This is gonna go on high.

Hold on.

[gasping] Jesus.

[laughing]

I'm gonna feel these.

Ow, hot.

I think that actually worked really well.

Now I wanna blend it to get it really smooth.

This is very hot, so I'm gonna try not to burn myself.

[whirring]

It looks pretty good, I mean it's a puree.

There's a little texture to it, but I think it looks

better than before.

Oh no, something got in it, what is that?

Ew, what's happening?

I also have another idea.

I know I was talking about how I don't wanna do

that cooked sugar thing, but this texture,

this is something you get from cooking sugar

to a certain candy stage.

What I might do is add

to that a basically cooked, corn syrup.

And combine them and let it set.

This is nice and thick.

Okay [beep], I made caramel.

Okay, taking this out.

I don't think this is gonna work.

Oh God, oh God.

[laughing]

I made floss.

Okay, okay, so the sugar got too hot.

The corn syrup got too hot.

And then there just isn't a lot of volume in this bowl

and so the paddle was picking up the sugar

before it could hit the fruit and start to incorporate.

But I think more than anything it's a temperature issue.

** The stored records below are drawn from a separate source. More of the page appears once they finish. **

Simulation summary

hybrid DFT (HSE06) gives In3AsP2 (Cc) a net magnetic moment μ of 0.00 μ_B/atom.
DFT (r2SCAN) gives Sc3InO6 (R3) a net magnetic moment μ of 0.00 μ_B/atom.
DFT (r2SCAN) predicts that V5GaC2 (Immm) has a formation energy of -0.48 eV atom⁻¹.
derived from HSE06, and from the study of doping limits (r2SCAN, against HSE06's band edges) predicts that AgCd2AlTe4 (I-42m) has a width of the Fermi-level window between the doping limits of 0.95 eV.
hybrid DFT (HSE06) gives CaY2Te4 (P2/m) a theoretical electronic band gap of 1.28 eV.
Experimentally, NaBa4Sb3O12 (Im-3m) has a volume of 14.18 Å³/atom (298 K, diffraction). r2SCAN+rVV10 gives NaBa4Sb3O12 (Im-3m) a volume per atom of 14.1 Å³ per atom.
Experiment gives BaB6 (Pm-3m) a Young's modulus of 385 GPa (CaB6 type). DFT (r2SCAN) gives barium hexaboride (Pm-3m) a shear elastic modulus of 139 GPa and a Young's modulus E of 319 GPa.
a hydrogen-like model (on r2SCAN+rVV10's band mass) gives the point defect Pb(Sb) in ScSb3Te6 (R-3m) (remark: a hydrogen-like estimate) a defect acceptor charge transition level (CTL) relative to E_V from the HSE06 hybrid functional of 0.00 eV and a HSE06 energy separation between the deepest defect level and the nearest band edge of 0.00 eV.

SnPtS2Se2 (C2/m) by PET-OMat-S+D3(BJ) (machine-learned potential) (remark: without LO-TO splitting) → highest Γ-point phonon frequency 317 cm^-1
SnIn (C2/m), (010) surface, 8.4 Å film by DFT-PBEsol → work function φ 4.03 eV
W4TeS7, sheet by DFT-PBEsol → mean nearest-neighbor separation 2.432 Å, thickness between the outermost atoms 3.500 Å, length of lattice vector a 6.339 Å, unit-cell parameter b 11.53 Å, average distance from Te to its 3 nearest neighbors 2.769 Å, average distance from S to its 3 nearest neighbors 2.431 Å
Pd2CaAs2 (I4/mmm) by MACE-MPA-0 (machine-learned potential) → mean atomic volume 19.4 A^3/atom
AgCu7PbN3 (Cm), close pair by r2SCAN+SOC (remark: doubtful: it includes the strain energy of another functional's geometry) → pair interaction energy (negative = attractive) -1.449 eV
rutile MnF2, (001) facet, film thickness 8.3 Å by WC (remark: not the ground state) → magnetic moment per atom 1.67 μB/atom
AgHF2 (R-3m) by DFT-r2SCAN → calculated largest spacing between adjacent energy levels near the Fermi level 2.043 eV, calculated electronic gap between occupied and empty levels 2.043 eV
MoSeTe (Pm) by PBE+D3(BJ) → near-Fermi-level density of states (DOS, window half-width ≈ 0.4 eV) 0.349 states/eV per atom
Sr2N (R-3m) by DFT-PBEsol → mean atomic volume 28.7 A^3/atom
TiHfN2 (P-6m2) by DFT (LDA) → heat of formation -2.04 eV per atom
Co2CuAg (Pmm2) by SCAN → magnetic moment per atom 0.88 μB/atom
hessite (Ag2Te) by r2SCAN+D4 → calculated electronic gap between occupied and empty levels 0.000 eV
Sn2ZnNi, (10-10) slab, thickness ≈ 7 Å by DFT-PBE → near-Fermi-level density of states (DOS, window half-width ≈ 0.2 eV) 0.559 states/eV per atom
antifluorite SnMg2, (111) facet, film thickness 7.8 Å by DFT-PBE (remark: doubtful: it includes the strain energy of another functional's geometry) → surface energy 0.44 J/m^2
BiSbTe3, two-dimensional (2D) nanosheet by LAK → VBM depth below vacuum 5.22 eV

Oh God, she's stuck, she's does not too kind.

I wanna try this again basically

and incorporate a couple of changes

to the method overall.

As a parting thought, let's check

on our lime mixture in here.

Ooh, it's got a little bit of balance.

Do you wanna taste this?

Yes, I do.

That's a very large piece.

Yeah, you can just, you don't have to eat the whole thing.

I won't. Don't, I wouldn't either.

Flavor's good.

Yeah, right?

It's sweet, bitter, sour.

The texture's kind of weird.

Texture's weird.

It's like, there's lots little pieces in there.

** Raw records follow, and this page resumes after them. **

Computed values

| Formula | Case | Method | Remark | Result |
|---|---|---|---|---|
| O-site vacancy in amorphous quaternary In–Ga–Zn–O, In:Ga:Zn = 5:1:6 | averaged over samples | HSE06 (relaxed in HSE06) + transition-state theory with r²SCAN prefactors | a learned potential made the glass; not checked against measurements | log10 D (cm²/s) at 100 °C, q = +2 -18.2; log10 D (cm²/s) at 200 °C, q = +2 -14.6; log10 D (cm²/s) at 300 °C, q = +2 -12.3; log10 D (cm²/s) at 400 °C, q = +2 -10.7 |
| an O vacancy in amorphous InGaZnO4 of low density (4.75 g/cm³) | 168-atom sample no. 8 | DD-PBE0 + transition-state theory with r²SCAN prefactors | a learned potential made the glass; not checked against measurements; corrected for the glass's own relaxation; a lower path may be missing | trap-limited defect diffusivity at 100 °C as log10(D in cm²/s), E_F at the CBM, trapping in charge state 0 -44.7; trap-limited defect diffusivity at 200 °C as log10(D in cm²/s), E_F at the CBM, trapping in charge state 0 -35.7; trap-limited defect diffusivity at 300 °C as log10(D in cm²/s), E_F at the CBM, trapping in charge state 0 -29.8; trap-limited defect diffusivity at 400 °C as log10(D in cm²/s), E_F at the CBM, trapping in charge state 0 -25.6 |
| H_i in a-In-Ga-Zn-O (In:Ga:Zn = 3:2:1) | sample #8, 174 atoms | HISS + transition-state theory with r²SCAN prefactors | a learned potential made the glass; the activation energy is too high, to judge by measurements | log10 D (cm²/s) at 100 °C, q = +1 -16.5; log10 D (cm²/s) at 200 °C, q = +1 -13.4; log10 D (cm²/s) at 300 °C, q = +1 -11.4; log10 D (cm²/s) at 400 °C, q = +1 -10.1 |
| H_i in a-In-Ga-Zn-O (In:Ga:Zn = 1:4:1) | sample #8, 174 atoms | HSE06 + transition-state theory with r²SCAN prefactors | a learned potential made the glass; the activation energy is too high, to judge by measurements | log10 D (cm²/s) at 100 °C, q = +1 -20.2; log10 D (cm²/s) at 200 °C, q = +1 -16.0; log10 D (cm²/s) at 300 °C, q = +1 -13.2; log10 D (cm²/s) at 400 °C, q = +1 -11.3 |
| H interstitial in an amorphous Ga-Zn mixed oxide (Ga:Zn = 1:5 by moles of metal) | sample #2, 150 atoms | HSE06 (relaxed in HSE06) + transition-state theory with r²SCAN prefactors | a learned potential made the glass; the activation energy is too high, to judge by measurements | log10 D (cm²/s) at 100 °C, q = +1 -18.3; log10 D (cm²/s) at 200 °C, q = +1 -14.7; log10 D (cm²/s) at 300 °C, q = +1 -12.4; log10 D (cm²/s) at 400 °C, q = +1 -10.7 |
| H interstitial in an amorphous Ga-Zn mixed oxide (Ga:Zn = 5:1 by moles of metal) | sample #2, 174 atoms | HISS + transition-state theory with r²SCAN prefactors | a learned potential made the glass; the activation energy is too high, to judge by measurements | trap-limited defect diffusivity at 100 °C as log10(D in cm²/s), E_F at the CBM, trapping in charge state -1 -25.2; trap-limited defect diffusivity at 200 °C as log10(D in cm²/s), E_F at the CBM, trapping in charge state -1 -20.2; trap-limited defect diffusivity at 300 °C as log10(D in cm²/s), E_F at the CBM, trapping in charge state -1 -17.0; trap-limited defect diffusivity at 400 °C as log10(D in cm²/s), E_F at the CBM, trapping in charge state -1 -14.7 |
| O-site vacancy in amorphous quaternary In–Ga–Zn–O, In:Ga:Zn = 1:3:2 | sample #2, 168 atoms | HISS + transition-state theory with r²SCAN prefactors | a learned potential made the glass; not checked against measurements | log10 D (cm²/s) at 100 °C, q = +2 -30.9; log10 D (cm²/s) at 200 °C, q = +2 -24.5; log10 D (cm²/s) at 300 °C, q = +2 -20.4; log10 D (cm²/s) at 400 °C, q = +2 -17.5 |
| O-vacancy defect in an a-In-Ga-O film composition of In:Ga = 1:1 (atomic) | sample #3, 180 atoms | HSE06 (relaxed in HSE06) + transition-state theory with r²SCAN prefactors | a learned potential made the glass; not checked against measurements; corrected for the glass's own relaxation | trap-limited defect diffusivity at 100 °C as log10(D in cm²/s), E_F at the CBM, trapping in charge state 0 -24.5; trap-limited defect diffusivity at 200 °C as log10(D in cm²/s), E_F at the CBM, trapping in charge state 0 -19.7; trap-limited defect diffusivity at 300 °C as log10(D in cm²/s), E_F at the CBM, trapping in charge state 0 -16.5 |
| interstitial H in amorphous In-Ga-Zn oxide (In:Ga:Zn = 2:1:1) | mean over samples | r²SCAN + transition-state theory | a learned potential made the glass; the activation energy is too high, to judge by measurements | log10 D (cm²/s) at 100 °C, q = +1 -18.3; log10 D (cm²/s) at 200 °C, q = +1 -14.7; log10 D (cm²/s) at 300 °C, q = +1 -12.4; log10 D (cm²/s) at 400 °C, q = +1 -10.8 |
| V_O defect in amorphous Ga2O3 | sample #7, 180 atoms | r²SCAN + transition-state theory | a learned potential made the glass; not checked against measurements; corrected for the glass's own relaxation | log10 D (cm²/s) at 100 °C, q = +2 -21.5; log10 D (cm²/s) at 200 °C, q = +2 -17.1; log10 D (cm²/s) at 300 °C, q = +2 -14.3; log10 D (cm²/s) at 400 °C, q = +2 -12.4 |
| H interstitial in an amorphous In-Zn mixed oxide (In:Zn = 1:5 by moles of metal) | sample #4, 150 atoms | HSE06 (relaxed in HSE06) + transition-state theory with r²SCAN prefactors | a learned potential made the glass; the activation energy is too high, to judge by measurements | log10 D (cm²/s) at 100 °C, q = +1 -15.9; log10 D (cm²/s) at 200 °C, q = +1 -13.1; log10 D (cm²/s) at 300 °C, q = +1 -11.3; log10 D (cm²/s) at 400 °C, q = +1 -10.1 |
| O-vacancy defect in an a-In-Zn-O film composition of In:Zn = 5:1 (atomic) | sample #6, 174 atoms | HISS + transition-state theory with r²SCAN prefactors | a learned potential made the glass; not checked against measurements; the highest saddle's energy is only estimated | log10 D (cm²/s) at 100 °C, q = +2 -20.0; log10 D (cm²/s) at 200 °C, q = +2 -16.0; log10 D (cm²/s) at 300 °C, q = +2 -13.4; log10 D (cm²/s) at 400 °C, q = +2 -11.6 |
| O-site vacancy in amorphous quaternary In–Ga–Zn–O, In:Ga:Zn = 2:1:2 | sample #6, 161 atoms | HSE06 (relaxed in HSE06) + transition-state theory with r²SCAN prefactors | a learned potential made the glass; not checked against measurements; the highest saddle's energy is only estimated; corrected for the glass's own relaxation | log10 D (cm²/s) at 100 °C, q = +2 -23.9; log10 D (cm²/s) at 200 °C, q = +2 -19.2; log10 D (cm²/s) at 300 °C, q = +2 -16.1; log10 D (cm²/s) at 400 °C, q = +2 -14.0 |
| O-site vacancy in amorphous quaternary In–Ga–Zn–O, In:Ga:Zn = 1:2:1 | sample #4, 171 atoms | HSE06 (relaxed in HSE06) + transition-state theory with r²SCAN prefactors | a learned potential made the glass; not checked against measurements; corrected for the glass's own relaxation | trap-limited defect diffusivity at 100 °C as log10(D in cm²/s), E_F at the CBM, trapping in charge state 0 -27.0; trap-limited defect diffusivity at 200 °C as log10(D in cm²/s), E_F at the CBM, trapping in charge state 0 -21.7; trap-limited defect diffusivity at 300 °C as log10(D in cm²/s), E_F at the CBM, trapping in charge state 0 -18.1; trap-limited defect diffusivity at 400 °C as log10(D in cm²/s), E_F at the CBM, trapping in charge state 0 -15.6 |
| O-vacancy defect in an a-Ga-Zn-O film composition of Ga:Zn = 2:1 (atomic) | sample #5, 168 atoms | r²SCAN + transition-state theory | a learned potential made the glass; not checked against measurements; a lower path may be missing | log10 D (cm²/s) at 100 °C, q = +2 -20.8; log10 D (cm²/s) at 200 °C, q = +2 -17.0; log10 D (cm²/s) at 300 °C, q = +2 -14.6; log10 D (cm²/s) at 400 °C, q = +2 -12.9 |
| H interstitial in an amorphous In-Zn mixed oxide (In:Zn = 1:1 by moles of metal) | sample #5, 162 atoms | HISS + transition-state theory with r²SCAN prefactors | a learned potential made the glass; the activation energy is too high, to judge by measurements | log10 D (cm²/s) at 100 °C, q = +1 -18.4; log10 D (cm²/s) at 200 °C, q = +1 -14.7; log10 D (cm²/s) at 300 °C, q = +1 -12.3; log10 D (cm²/s) at 400 °C, q = +1 -10.6 |
| H interstitial in an amorphous Ga-Zn mixed oxide (Ga:Zn = 1:1 by moles of metal) | sample #2, 162 atoms | HSE06 + transition-state theory with r²SCAN prefactors | a learned potential made the glass; the activation energy is too high, to judge by measurements | log10 D (cm²/s) at 100 °C, q = +1 -16.6; log10 D (cm²/s) at 200 °C, q = +1 -13.3; log10 D (cm²/s) at 300 °C, q = +1 -11.2; log10 D (cm²/s) at 400 °C, q = +1 -9.7 |
| H_i in a-In-Ga-Zn-O (In:Ga:Zn = 4:2:3) | sample #4, 168 atoms | HISS + transition-state theory with r²SCAN prefactors | a learned potential made the glass; the activation energy is too high, to judge by measurements | log10 D (cm²/s) at 100 °C, q = +1 -24.5; log10 D (cm²/s) at 200 °C, q = +1 -19.5; log10 D (cm²/s) at 300 °C, q = +1 -16.2; log10 D (cm²/s) at 400 °C, q = +1 -13.9 |
| O-site vacancy in amorphous quaternary In–Ga–Zn–O, In:Ga:Zn = 2:1:3 | sample #7, 162 atoms | DD-PBE0 + transition-state theory with r²SCAN prefactors | a learned potential made the glass; not checked against measurements | log10 D (cm²/s) at 100 °C, q = +2 -20.4; log10 D (cm²/s) at 200 °C, q = +2 -16.3; log10 D (cm²/s) at 300 °C, q = +2 -13.6; log10 D (cm²/s) at 400 °C, q = +2 -11.8 |
| an O vacancy in amorphous In-Ga-Zn oxide (In:Ga:Zn = 3:1:1) | 168-atom sample no. 4 | DD-PBE0 + transition-state theory with r²SCAN prefactors | a learned potential made the glass; not checked against measurements; the highest saddle's energy is only estimated | trap-limited defect diffusivity at 100 °C as log10(D in cm²/s), E_F at the CBM, trapping in charge state 0 -18.9; trap-limited defect diffusivity at 200 °C as log10(D in cm²/s), E_F at the CBM, trapping in charge state 0 -15.0; trap-limited defect diffusivity at 300 °C as log10(D in cm²/s), E_F at the CBM, trapping in charge state 0 -12.6; trap-limited defect diffusivity at 400 °C as log10(D in cm²/s), E_F at the CBM, trapping in charge state 0 -10.9 |
| H interstitial in an amorphous Ga-Zn mixed oxide (Ga:Zn = 1:2 by moles of metal) | sample #5, 156 atoms | HSE06 + transition-state theory with r²SCAN prefactors | a learned potential made the glass; the activation energy is too high, to judge by measurements | trap-limited defect diffusivity at 100 °C as log10(D in cm²/s), E_F at the CBM, trapping in charge state -1 -20.3; trap-limited defect diffusivity at 200 °C as log10(D in cm²/s), E_F at the CBM, trapping in charge state -1 -16.4; trap-limited defect diffusivity at 300 °C as log10(D in cm²/s), E_F at the CBM, trapping in charge state -1 -13.9; trap-limited defect diffusivity at 400 °C as log10(D in cm²/s), E_F at the CBM, trapping in charge state -1 -12.1 |
| O-site vacancy in amorphous quaternary In–Ga–Zn–O, In:Ga:Zn = 5:1:3 | sample #4, 168 atoms | HISS + transition-state theory with r²SCAN prefactors | a learned potential made the glass; not checked against measurements; the highest saddle's energy is only estimated; corrected for the glass's own relaxation | log10 D (cm²/s) at 100 °C, q = +2 -26.1; log10 D (cm²/s) at 200 °C, q = +2 -20.9; log10 D (cm²/s) at 300 °C, q = +2 -17.4; log10 D (cm²/s) at 400 °C, q = +2 -15.0 |
| O-vacancy defect in an a-In-Ga-O film composition of In:Ga = 1:5 (atomic) | sample #7, 180 atoms | HSE06 + transition-state theory with r²SCAN prefactors | a learned potential made the glass; not checked against measurements | trap-limited defect diffusivity at 100 °C as log10(D in cm²/s), E_F at the CBM, trapping in charge state 0 -19.8; trap-limited defect diffusivity at 200 °C as log10(D in cm²/s), E_F at the CBM, trapping in charge state 0 -16.2; trap-limited defect diffusivity at 300 °C as log10(D in cm²/s), E_F at the CBM, trapping in charge state 0 -13.9; trap-limited defect diffusivity at 400 °C as log10(D in cm²/s), E_F at the CBM, trapping in charge state 0 -12.4 |
| H_i in a-In-Ga-Zn-O (In:Ga:Zn = 1:1:2) | sample #3, 162 atoms | HSE06 (relaxed in HSE06) + transition-state theory with r²SCAN prefactors | a learned potential made the glass; the activation energy is too high, to judge by measurements | log10 D (cm²/s) at 100 °C, q = +1 -15.5; log10 D (cm²/s) at 200 °C, q = +1 -12.5; log10 D (cm²/s) at 300 °C, q = +1 -10.6; log10 D (cm²/s) at 400 °C, q = +1 -9.2 |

You're 90% of the way there.

I don't know about that math, but.

Yeah, I think it's good math.

[laughing]

Thank you.

I think if this works, it's true innovation

and that's exciting, but it's also a big if.

I'm proud of my method overall.

If not the result.

It's day three, two and a half technically.

Ew, it's really wet.

It's not really super elastic,

it just is, it's more brittle.

I do have to have to work

on the texture significantly today.

The flavor I like.

So I have to obviously come up

with a different method this time.

Last time I finely grated the zest, juiced them,

so I'm skipping all of that to save time,

and I'm just going to do the citrus halves whole.

[drum music]

Here's all my blanched citrus.

I'm going to pressure cook them one at a time.

So, first I'm gonna start with the limes.

I think I'm gonna go 15 minutes

in the pressure cooker on high.

Oh, dammit.

Stupid gasket.

[whirring] Oh, oh!

Sorry.

Sorry.

Somebody needs to stop leaving this on high.

[whirring]

[sighing] Okay.

It's very fluffy, 'cause just I worked a lot of air into it.

See how smooth it is,

but there are still some particles in there.

So, I'm gonna force it through a finer strainer

into a sauce pan.

This is called a Shimla, this is a really useful tool

for straining this mixtures like this.

Should I taste it real quick?

It tastes really bad, it's gross.

But there's no sugar in it.

It's like eating a whole lime that you've blended.

[gargling]

So I wanna add fresh lime juice,

because I wanted to have a fresher lime flavor.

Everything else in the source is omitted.